### EXERCISE DESCRIPTION:
Take the lines below beginning at the line that has "Relaxed surfaces of CaH2 (P-3m1)" and stopping after the line that has "SrCaBi (I4/mmm), relaxed", and print them exactly as they are, with no other lines.

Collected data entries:
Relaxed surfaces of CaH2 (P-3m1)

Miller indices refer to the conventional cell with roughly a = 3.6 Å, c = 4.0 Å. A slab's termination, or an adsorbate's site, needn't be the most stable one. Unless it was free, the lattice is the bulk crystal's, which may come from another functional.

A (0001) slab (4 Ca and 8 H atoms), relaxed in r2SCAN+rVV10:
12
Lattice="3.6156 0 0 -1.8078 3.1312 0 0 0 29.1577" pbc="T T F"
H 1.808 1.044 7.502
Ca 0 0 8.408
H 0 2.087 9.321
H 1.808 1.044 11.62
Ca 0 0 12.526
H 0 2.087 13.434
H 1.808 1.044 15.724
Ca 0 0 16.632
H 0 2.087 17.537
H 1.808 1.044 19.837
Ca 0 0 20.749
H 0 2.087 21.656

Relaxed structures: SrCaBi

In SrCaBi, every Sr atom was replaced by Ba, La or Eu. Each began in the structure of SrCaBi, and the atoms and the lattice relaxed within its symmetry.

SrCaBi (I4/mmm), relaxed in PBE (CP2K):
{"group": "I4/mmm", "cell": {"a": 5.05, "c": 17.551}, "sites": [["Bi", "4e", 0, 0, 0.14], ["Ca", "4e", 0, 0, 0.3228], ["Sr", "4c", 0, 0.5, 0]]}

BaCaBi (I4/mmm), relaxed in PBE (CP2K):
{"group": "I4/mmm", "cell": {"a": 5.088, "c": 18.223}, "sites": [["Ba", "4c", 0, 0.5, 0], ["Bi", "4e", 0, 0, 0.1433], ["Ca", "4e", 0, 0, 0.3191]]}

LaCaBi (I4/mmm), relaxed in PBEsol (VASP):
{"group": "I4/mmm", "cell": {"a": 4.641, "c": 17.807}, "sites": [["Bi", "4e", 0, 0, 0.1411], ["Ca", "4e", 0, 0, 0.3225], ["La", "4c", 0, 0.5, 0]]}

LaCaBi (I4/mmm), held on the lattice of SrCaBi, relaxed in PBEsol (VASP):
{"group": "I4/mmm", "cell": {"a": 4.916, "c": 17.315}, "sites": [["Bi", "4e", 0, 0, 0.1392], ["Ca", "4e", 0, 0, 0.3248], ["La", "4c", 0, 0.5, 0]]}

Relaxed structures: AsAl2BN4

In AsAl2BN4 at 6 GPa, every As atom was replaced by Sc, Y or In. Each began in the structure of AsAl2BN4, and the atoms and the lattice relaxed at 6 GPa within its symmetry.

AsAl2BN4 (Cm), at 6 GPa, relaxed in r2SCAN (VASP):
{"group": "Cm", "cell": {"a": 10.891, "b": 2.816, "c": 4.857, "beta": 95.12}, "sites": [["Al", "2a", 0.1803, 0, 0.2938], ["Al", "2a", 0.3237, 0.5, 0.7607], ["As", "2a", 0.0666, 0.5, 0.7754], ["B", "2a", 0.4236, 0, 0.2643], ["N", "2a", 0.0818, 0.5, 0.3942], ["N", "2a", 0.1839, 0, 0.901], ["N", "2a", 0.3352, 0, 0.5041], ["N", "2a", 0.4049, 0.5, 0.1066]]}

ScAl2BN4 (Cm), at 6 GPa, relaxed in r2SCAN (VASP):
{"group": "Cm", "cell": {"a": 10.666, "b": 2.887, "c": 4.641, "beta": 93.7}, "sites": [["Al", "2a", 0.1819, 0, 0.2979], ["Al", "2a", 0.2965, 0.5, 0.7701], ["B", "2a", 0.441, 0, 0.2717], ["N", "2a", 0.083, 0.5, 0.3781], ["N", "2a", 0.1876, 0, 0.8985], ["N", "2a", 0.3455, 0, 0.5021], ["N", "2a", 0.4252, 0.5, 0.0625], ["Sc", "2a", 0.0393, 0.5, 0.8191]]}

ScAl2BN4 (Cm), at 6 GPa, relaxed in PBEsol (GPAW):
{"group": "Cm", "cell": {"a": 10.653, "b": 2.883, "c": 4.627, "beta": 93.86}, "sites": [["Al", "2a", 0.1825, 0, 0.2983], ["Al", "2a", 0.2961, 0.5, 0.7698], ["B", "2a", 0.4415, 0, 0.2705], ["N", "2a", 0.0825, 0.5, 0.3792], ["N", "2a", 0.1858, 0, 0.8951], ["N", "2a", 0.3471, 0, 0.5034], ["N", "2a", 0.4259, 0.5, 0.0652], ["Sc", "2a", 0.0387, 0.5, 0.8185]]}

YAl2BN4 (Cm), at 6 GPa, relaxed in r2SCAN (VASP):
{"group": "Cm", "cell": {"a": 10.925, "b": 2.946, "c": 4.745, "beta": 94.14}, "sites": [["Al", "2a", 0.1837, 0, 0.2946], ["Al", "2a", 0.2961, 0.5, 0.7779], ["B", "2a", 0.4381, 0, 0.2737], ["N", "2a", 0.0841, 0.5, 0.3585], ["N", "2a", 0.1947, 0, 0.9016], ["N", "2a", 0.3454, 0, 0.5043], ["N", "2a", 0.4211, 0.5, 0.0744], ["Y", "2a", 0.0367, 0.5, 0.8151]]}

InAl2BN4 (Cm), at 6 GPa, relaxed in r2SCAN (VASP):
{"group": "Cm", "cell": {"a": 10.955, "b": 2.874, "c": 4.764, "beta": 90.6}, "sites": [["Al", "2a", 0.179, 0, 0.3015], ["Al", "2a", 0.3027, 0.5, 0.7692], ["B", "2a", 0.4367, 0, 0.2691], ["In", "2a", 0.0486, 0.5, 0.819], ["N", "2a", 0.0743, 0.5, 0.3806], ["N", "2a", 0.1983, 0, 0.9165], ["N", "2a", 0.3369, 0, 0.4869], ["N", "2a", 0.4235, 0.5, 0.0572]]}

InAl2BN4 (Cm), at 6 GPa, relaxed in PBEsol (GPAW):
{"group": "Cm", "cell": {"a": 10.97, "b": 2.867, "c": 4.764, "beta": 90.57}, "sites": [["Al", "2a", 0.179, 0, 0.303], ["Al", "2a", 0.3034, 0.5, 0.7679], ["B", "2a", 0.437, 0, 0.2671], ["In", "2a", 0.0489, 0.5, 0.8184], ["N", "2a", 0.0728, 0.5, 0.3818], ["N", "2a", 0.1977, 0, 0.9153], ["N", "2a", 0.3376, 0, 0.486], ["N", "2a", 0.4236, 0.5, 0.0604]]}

--

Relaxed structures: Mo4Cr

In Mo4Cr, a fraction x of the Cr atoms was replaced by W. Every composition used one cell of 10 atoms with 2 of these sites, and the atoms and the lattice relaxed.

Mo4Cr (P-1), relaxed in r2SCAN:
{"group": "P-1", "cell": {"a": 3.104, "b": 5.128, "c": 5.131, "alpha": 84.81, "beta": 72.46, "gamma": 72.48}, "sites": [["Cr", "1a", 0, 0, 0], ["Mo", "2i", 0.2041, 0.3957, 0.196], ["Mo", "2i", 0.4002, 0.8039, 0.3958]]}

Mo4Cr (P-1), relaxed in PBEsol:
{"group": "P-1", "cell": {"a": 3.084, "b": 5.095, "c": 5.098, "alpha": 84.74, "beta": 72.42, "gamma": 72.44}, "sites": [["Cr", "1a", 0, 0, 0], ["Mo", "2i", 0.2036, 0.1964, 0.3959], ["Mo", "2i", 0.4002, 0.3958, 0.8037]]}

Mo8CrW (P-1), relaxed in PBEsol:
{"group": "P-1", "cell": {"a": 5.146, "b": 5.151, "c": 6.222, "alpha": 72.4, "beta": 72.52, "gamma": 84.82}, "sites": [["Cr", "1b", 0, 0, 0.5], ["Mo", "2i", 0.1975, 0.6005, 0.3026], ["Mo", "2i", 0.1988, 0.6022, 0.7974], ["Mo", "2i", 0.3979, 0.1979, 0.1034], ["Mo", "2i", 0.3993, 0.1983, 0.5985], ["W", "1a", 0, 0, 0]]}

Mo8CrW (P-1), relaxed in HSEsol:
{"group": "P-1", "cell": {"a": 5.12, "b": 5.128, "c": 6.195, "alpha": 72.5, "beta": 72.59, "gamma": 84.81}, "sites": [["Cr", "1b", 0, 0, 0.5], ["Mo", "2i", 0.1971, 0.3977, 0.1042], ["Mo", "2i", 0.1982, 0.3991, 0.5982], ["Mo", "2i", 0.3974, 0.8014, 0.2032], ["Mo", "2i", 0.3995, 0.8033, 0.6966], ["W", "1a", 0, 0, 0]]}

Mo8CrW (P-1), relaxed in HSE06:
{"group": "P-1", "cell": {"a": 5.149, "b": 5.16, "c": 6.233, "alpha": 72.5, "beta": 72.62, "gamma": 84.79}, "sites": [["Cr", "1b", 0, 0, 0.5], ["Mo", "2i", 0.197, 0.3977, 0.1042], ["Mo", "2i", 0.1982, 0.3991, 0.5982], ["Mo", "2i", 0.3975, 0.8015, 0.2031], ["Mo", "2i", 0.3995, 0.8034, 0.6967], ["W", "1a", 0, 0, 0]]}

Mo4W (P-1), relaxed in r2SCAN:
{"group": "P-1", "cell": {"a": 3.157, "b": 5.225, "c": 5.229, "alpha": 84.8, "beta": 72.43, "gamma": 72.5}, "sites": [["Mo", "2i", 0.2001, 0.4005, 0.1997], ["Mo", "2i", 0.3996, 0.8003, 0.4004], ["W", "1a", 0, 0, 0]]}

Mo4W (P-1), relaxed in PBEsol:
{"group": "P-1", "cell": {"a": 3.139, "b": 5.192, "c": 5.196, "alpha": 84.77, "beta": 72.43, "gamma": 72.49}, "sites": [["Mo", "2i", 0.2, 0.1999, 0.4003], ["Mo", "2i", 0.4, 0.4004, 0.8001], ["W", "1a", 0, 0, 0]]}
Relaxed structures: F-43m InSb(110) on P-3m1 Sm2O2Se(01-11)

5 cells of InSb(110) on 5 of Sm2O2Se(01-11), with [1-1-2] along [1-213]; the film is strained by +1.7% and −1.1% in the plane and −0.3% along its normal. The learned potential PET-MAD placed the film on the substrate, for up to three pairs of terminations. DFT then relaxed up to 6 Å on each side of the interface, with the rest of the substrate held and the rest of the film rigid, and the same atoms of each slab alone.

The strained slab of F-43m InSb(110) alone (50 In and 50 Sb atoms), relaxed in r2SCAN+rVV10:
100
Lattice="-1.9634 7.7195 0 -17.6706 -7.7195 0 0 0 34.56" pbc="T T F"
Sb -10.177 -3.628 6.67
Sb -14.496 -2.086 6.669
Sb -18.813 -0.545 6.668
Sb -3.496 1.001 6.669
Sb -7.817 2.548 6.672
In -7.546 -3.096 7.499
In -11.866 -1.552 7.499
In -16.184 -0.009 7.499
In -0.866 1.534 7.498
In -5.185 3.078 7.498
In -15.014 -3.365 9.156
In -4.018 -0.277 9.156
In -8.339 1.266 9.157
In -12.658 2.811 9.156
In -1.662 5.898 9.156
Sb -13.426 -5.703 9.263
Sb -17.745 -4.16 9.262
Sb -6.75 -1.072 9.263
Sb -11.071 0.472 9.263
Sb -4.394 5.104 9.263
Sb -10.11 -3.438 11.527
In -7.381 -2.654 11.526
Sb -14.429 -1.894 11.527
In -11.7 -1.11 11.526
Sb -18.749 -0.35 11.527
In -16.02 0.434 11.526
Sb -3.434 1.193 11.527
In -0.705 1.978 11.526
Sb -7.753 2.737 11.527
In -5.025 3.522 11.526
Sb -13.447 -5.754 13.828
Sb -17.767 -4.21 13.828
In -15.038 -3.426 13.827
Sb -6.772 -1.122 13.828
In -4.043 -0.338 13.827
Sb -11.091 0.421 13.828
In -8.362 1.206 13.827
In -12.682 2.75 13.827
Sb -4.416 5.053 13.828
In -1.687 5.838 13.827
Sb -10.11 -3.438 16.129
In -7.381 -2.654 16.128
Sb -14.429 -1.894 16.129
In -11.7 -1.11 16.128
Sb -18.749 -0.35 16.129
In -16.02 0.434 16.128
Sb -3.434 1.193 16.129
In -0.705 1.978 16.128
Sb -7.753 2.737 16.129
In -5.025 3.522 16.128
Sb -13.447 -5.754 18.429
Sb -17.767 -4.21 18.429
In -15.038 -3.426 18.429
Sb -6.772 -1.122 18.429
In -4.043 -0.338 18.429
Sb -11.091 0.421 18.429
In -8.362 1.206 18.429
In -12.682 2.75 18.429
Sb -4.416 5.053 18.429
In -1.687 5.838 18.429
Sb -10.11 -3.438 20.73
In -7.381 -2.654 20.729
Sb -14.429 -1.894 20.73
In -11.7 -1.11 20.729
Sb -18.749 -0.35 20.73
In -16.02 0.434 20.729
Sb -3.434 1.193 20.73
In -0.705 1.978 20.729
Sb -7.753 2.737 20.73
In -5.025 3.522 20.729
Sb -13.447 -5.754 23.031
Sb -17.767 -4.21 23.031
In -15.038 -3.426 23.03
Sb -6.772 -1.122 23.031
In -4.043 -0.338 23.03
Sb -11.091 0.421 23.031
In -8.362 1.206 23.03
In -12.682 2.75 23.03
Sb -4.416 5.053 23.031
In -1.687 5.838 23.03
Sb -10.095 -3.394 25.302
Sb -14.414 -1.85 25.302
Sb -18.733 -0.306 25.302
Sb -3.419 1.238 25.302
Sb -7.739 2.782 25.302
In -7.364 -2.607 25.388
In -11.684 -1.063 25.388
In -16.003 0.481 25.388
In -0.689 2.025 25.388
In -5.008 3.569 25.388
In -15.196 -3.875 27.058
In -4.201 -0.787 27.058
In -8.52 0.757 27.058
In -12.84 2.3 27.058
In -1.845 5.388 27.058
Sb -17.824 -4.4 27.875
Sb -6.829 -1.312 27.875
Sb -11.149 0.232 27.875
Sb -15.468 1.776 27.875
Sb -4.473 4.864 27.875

...

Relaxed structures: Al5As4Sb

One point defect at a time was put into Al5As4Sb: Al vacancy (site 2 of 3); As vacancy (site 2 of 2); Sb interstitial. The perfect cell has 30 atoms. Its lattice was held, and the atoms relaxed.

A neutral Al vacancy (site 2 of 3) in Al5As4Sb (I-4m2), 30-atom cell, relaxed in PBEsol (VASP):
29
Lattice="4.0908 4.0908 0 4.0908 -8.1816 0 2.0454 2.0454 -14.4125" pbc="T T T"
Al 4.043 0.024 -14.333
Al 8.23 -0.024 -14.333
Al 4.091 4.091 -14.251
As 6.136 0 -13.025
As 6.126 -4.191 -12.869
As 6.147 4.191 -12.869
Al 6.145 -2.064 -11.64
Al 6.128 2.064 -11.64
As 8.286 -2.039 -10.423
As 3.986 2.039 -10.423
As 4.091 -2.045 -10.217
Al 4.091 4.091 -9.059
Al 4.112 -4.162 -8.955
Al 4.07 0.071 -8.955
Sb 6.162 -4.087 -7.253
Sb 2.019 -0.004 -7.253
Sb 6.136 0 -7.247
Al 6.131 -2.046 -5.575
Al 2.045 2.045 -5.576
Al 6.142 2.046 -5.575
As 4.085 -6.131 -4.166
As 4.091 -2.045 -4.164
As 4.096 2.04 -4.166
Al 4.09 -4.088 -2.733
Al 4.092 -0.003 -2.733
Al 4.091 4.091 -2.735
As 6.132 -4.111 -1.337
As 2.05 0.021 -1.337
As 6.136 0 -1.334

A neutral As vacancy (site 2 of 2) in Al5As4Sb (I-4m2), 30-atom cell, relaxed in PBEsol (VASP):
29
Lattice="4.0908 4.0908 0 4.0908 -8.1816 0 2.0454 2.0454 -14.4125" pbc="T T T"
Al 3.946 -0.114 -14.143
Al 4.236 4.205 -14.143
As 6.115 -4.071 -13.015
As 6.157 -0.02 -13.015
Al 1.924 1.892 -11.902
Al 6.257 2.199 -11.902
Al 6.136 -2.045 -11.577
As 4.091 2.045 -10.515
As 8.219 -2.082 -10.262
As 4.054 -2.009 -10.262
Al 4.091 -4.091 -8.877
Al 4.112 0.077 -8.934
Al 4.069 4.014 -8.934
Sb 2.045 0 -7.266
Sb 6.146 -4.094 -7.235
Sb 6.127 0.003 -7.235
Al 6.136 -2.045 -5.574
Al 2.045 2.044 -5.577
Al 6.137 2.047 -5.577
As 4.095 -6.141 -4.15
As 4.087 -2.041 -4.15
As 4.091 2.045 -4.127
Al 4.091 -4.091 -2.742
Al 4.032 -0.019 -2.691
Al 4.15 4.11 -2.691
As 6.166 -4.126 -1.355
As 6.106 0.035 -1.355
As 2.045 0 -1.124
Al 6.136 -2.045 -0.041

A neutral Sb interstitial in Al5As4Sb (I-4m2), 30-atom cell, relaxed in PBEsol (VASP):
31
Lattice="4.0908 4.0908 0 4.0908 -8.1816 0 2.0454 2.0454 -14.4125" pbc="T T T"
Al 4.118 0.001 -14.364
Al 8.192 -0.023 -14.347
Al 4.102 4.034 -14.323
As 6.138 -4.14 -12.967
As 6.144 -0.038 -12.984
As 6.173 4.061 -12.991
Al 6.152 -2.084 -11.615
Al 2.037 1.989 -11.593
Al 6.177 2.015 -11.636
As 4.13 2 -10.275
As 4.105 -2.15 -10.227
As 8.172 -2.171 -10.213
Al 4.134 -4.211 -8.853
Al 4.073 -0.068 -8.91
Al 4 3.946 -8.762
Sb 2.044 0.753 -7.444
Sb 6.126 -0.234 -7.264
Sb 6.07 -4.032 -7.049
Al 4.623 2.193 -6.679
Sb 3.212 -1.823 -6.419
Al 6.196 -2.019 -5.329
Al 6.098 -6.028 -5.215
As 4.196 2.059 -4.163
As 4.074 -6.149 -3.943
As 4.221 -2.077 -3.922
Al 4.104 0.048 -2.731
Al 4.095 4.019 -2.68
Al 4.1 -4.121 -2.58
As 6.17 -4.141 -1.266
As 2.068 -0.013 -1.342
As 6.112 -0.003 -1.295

### REPLY:
Relaxed surfaces of CaH2 (P-3m1)

Miller indices refer to the conventional cell with roughly a = 3.6 Å, c = 4.0 Å. A slab's termination, or an adsorbate's site, needn't be the most stable one. Unless it was free, the lattice is the bulk crystal's, which may come from another functional.

A (0001) slab (4 Ca and 8 H atoms), relaxed in r2SCAN+rVV10:
12
Lattice="3.6156 0 0 -1.8078 3.1312 0 0 0 29.1577" pbc="T T F"
H 1.808 1.044 7.502
Ca 0 0 8.408
H 0 2.087 9.321
H 1.808 1.044 11.62
Ca 0 0 12.526
H 0 2.087 13.434
H 1.808 1.044 15.724
Ca 0 0 16.632
H 0 2.087 17.537
H 1.808 1.044 19.837
Ca 0 0 20.749
H 0 2.087 21.656

Relaxed structures: SrCaBi

In SrCaBi, every Sr atom was replaced by Ba, La or Eu. Each began in the structure of SrCaBi, and the atoms and the lattice relaxed within its symmetry.

SrCaBi (I4/mmm), relaxed in PBE (CP2K):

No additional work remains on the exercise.